Charles Karelis, the former head of Colgate University, says no. Rather, he argues we've been approaching poverty reduction bass-ackwards because we've been employing strategies that would work on poor people with the attitudes and incentives of non-poor people, but that fundamentally misunderstand the incentives of the folks who actually make up the impoverished. I haven't read the book, but Tyler Cowen summarizes some of its arguments this way:
if pains and troubles are high enough, extra pain and trouble just isn't so bad. You hardly notice it. But that overturns standard economic assumptions of diminishing marginal uitliity, and the rest of Karelis's model follows directly.
Poor enough people will accept risk in the downward direction rather than smoothing consumption, so they buy lots of lottery tickets. They also commit more crime, so they can have at least some joyous times, and they take lots of "stupid" chances. Yet the poor are not irrational or necessarily dysfunctional in terms of procedural rationality, but rather they are optimizing given constraints. [...]
The more the poor regard themselves as lagging the rich (rather than doing better than, say, their peers back home in Gujarat), the more stupid risks they will take. That's why poor immigrants are more value-maximizing than the poor that have lived in America a long time and adapted to American norms and expectations. The immigrants don't regard their burdens as insuperable and they are on standard downward-sloping marginal utility curves.

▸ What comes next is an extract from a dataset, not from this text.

At the PBEsol, harmonic level, ReRhPt [Pnma] (element: Pt) shows a one-dimensional root mean square displacement of platinum atoms at 298 K (PBEsol) of 0.048 angstrom.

I think the issue of lagging the rich is less important than an individual's confidence in their own mobility. An immigrant from Gujarat is experiencing economic mobility in a very real and tangible way. Therefore, it's perfectly consonant with their experience that they can enjoy yet more economic mobility, and they should act accordingly. If you're convinced you can move up, you'll be willing to make more short-term sacrifices in order to assure your long-term trajectory.
Grow up in an inner-city ghetto surrounded by a lot of sticky poverty, however, and the odds for economic uplift might seem rather smaller. If you don't believe you can move up, then it's not necessarily worth engaging in the unpleasant short-term tasks necessary for economic advancement. People make sacrifices when they're convinced that they'll pay off. Without that assurance, why make the sacrifice?